And if you think about Uganda would be a prime candidate for takeover.

We are literally at the center of the world, with less than a day’s flying to Asia and Europe. We have relatively weak security systems. Our officials are corrupt to the gills and we have a lot of desperate people seduced by the good life and willing to do anything to make a quick coin. Our national budget is under $5b, it would take considerably less to secure this country as a illicit trade hub, a funnel for billions of dollars sloshing around in the shady underworld of drugs, human trafficking and money laundering.

And once crime takes over our streets it’s only a matter of time before its running our government, with rest of us working as indentured labourers or markets for their nefarious products.

As farfetched as this scenario may seem it has already happened in the recent past in Europe.

In Montenegro, to get around western imposed sanctions on the former Yugoslavia in the 1990s, they leased ports and airports to cigarette smugglers. With a foot in the door these gangs have never gone away trafficking in addition to cigarettes,  in women and narcotics.

Organised crime induced corruption was so bad that Italy had a warrant out on the head of former Prime minister Milo Djukanovic for his role in smuggling cigarettes.

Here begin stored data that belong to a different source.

O 5.483 9.486 -3.282
O 3.117 11.103 -3.258
O 12.641 11.105 -3.255
O 0.931 12.36 -3.251
O 3.107 13.628 -3.251
O 12.62 13.602 -3.26
O 15.018 15.159 -3.262
O 12.795 16.44 -3.297
O 10.228 17.746 -3.253
O 12.622 2.871 -3.241
O 10.439 4.126 -3.243
O 12.632 5.375 -3.228
O 0.716 6.971 -3.242
O 10.294 6.959 -3.234
O 3.214 8.248 -3.159
O 12.831 8.242 -3.24
O 0.725 9.506 -3.249
O 10.342 9.521 -3.201
O -1.645 11.093 -3.246
O 7.872 11.104 -3.229
O 5.676 12.397 -3.207
O 10.441 12.357 -3.241
O 7.878 13.634 -3.238
O -1.59 13.654 -3.244
O 5.499 15.221 -3.244
O 10.253 15.222 -3.234
O 8.063 16.484 -3.244
O 8.247 8.344 -3.096
O 5.279 6.71 -2.892
Al 7.044 6.987 -2.728
Al 14.285 2.724 -2.403
Al 4.758 2.757 -2.402
Al 9.506 2.759 -2.403
Al -2.405 6.877 -2.41
Al 2.362 6.866 -2.384
Al 11.916 6.863 -2.395
Al -0.004 10.992 -2.407
Al 4.775 10.962 -2.431
Al 9.53 10.973 -2.4
Al 14.279 10.986 -2.41
Al 2.383 15.119 -2.41
Al 7.147 15.117 -2.397
Al 11.934 15.107 -2.403
Al 9.514 19.259 -2.408
Al 4.703 8.192 -2.002
Al 4.747 0.001 -1.915
Al 2.373 4.127 -1.935
Al 11.904 4.121 -1.919
Al 7.13 4.165 -1.917
Al -0.01 8.236 -1.922
Al 14.27 8.241 -1.944
Al 2.392 12.358 -1.937
Al 7.14 12.357 -1.92
Al 11.894 12.373 -1.926
Al 16.657 12.369 -1.929
Al 0.005 16.484 -1.935
Al 4.758 16.48 -1.927
Al 9.548 16.499 -1.909
Al 9.543 8.227 -1.844
O 4.026 1.491 -1.082
O 6.214 2.745 -1.084
O 1.461 2.765 -1.118
O -0.738 4.005 -1.081
O 4.029 4.021 -1.093
O 8.796 4.017 -1.085
O 1.627 5.591 -1.078
O 11.185 5.604 -1.069
O 15.916 5.602 -1.093
O 13.36 6.865 -1.078
O 6.415 8.135 -1.132
O 11.195 8.129 -1.056
O 15.9 8.134 -1.139
O 4.035 9.722 -1.089
O 13.539 9.73 -1.095
O 1.471 10.987 -1.086
O 6.223 10.982 -1.084
O 10.987 11.004 -1.067
O 15.725 10.996 -1.1
O 4.035 12.247 -1.085
O 13.545 12.246 -1.088
O 8.788 12.257 -1.077
O 1.658 13.836 -1.084
O 6.418 13.85 -1.075
O 11.147 13.858 -1.085
O 3.847 15.091 -1.093
O 8.601 15.122 -1.083
O 1.657 16.359 -1.089
O 6.412 16.371 -1.077
O 4.039 17.956 -1.105
O 6.216 19.233 -1.078
O 6.434 5.536 -0.98
O 3.759 6.876 -0.999
O 8.649 6.861 -1.032
O 1.603 8.124 -1.045
O 8.82 9.748 -1.035
Al 4.762 5.513 -0.256
Al 2.387 9.597 -0.255
Al 16.623 9.614 -0.27
Al 2.373 1.4 -0.23
Al 9.525 5.494 -0.23
Al 7.135 9.589 -0.247
Al 11.904 9.626 -0.229
Al 4.762 13.73 -0.241
Al 9.508 13.739 -0.238
Al 2.389 17.832 -0.2
Al 7.15 6.846 0.148
Al 4.777 2.759 0.243
Al 4.759 10.978 0.222
Al 14.257 11.021 0.238
Al 2.38 15.099 0.241
Al 7.133 15.113 0.247
Al 2.373 6.858 0.259
Al 11.907 6.867 0.253
Al 9.511 10.991 0.254
O 5.485 4.224 1.108
O 3.294 5.483 1.104
O 8.081 5.488 1.097
O 5.49 6.76 1.078
O 10.273 6.754 1.101
O 7.86 8.345 1.074
O 3.097 8.354 1.085
O 12.626 8.357 1.088
O 5.679 9.613 1.075
O 10.44 9.613 1.094
O 3.106 10.883 1.067
O 7.861 10.876 1.09
O 12.611 10.885 1.082
O 5.487 12.467 1.079
O 10.244 12.473 1.083
O 3.303 13.724 1.078
O 8.037 13.729 1.072
O 5.485 14.994 1.086
Al 4.758 8.239 1.915
Al 9.504 8.229 1.932
Al 7.137 12.357 1.936
Al 7.135 9.605 2.42
O 6.208 8.235 3.248
O 8.793 9.506 3.245
O 6.404 11.103 3.246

So let Irynn’s ordeal not be in vain lets clamp down on this vice now before it spirals out of control.

1 comment:

  1. Great article Bush. Information available on the open channel suggests that Iryn was sufficiently qualified as an unsuspecting mule. She was designated for release because there was no evidence to contradict the presumption of innocence, helped by the fact that she does not hold a known disposition to promote or profit from drug dealing or use.

    "lets clamp down on this vice now before it spirals out of control." Do we know if this decision is still in our hands?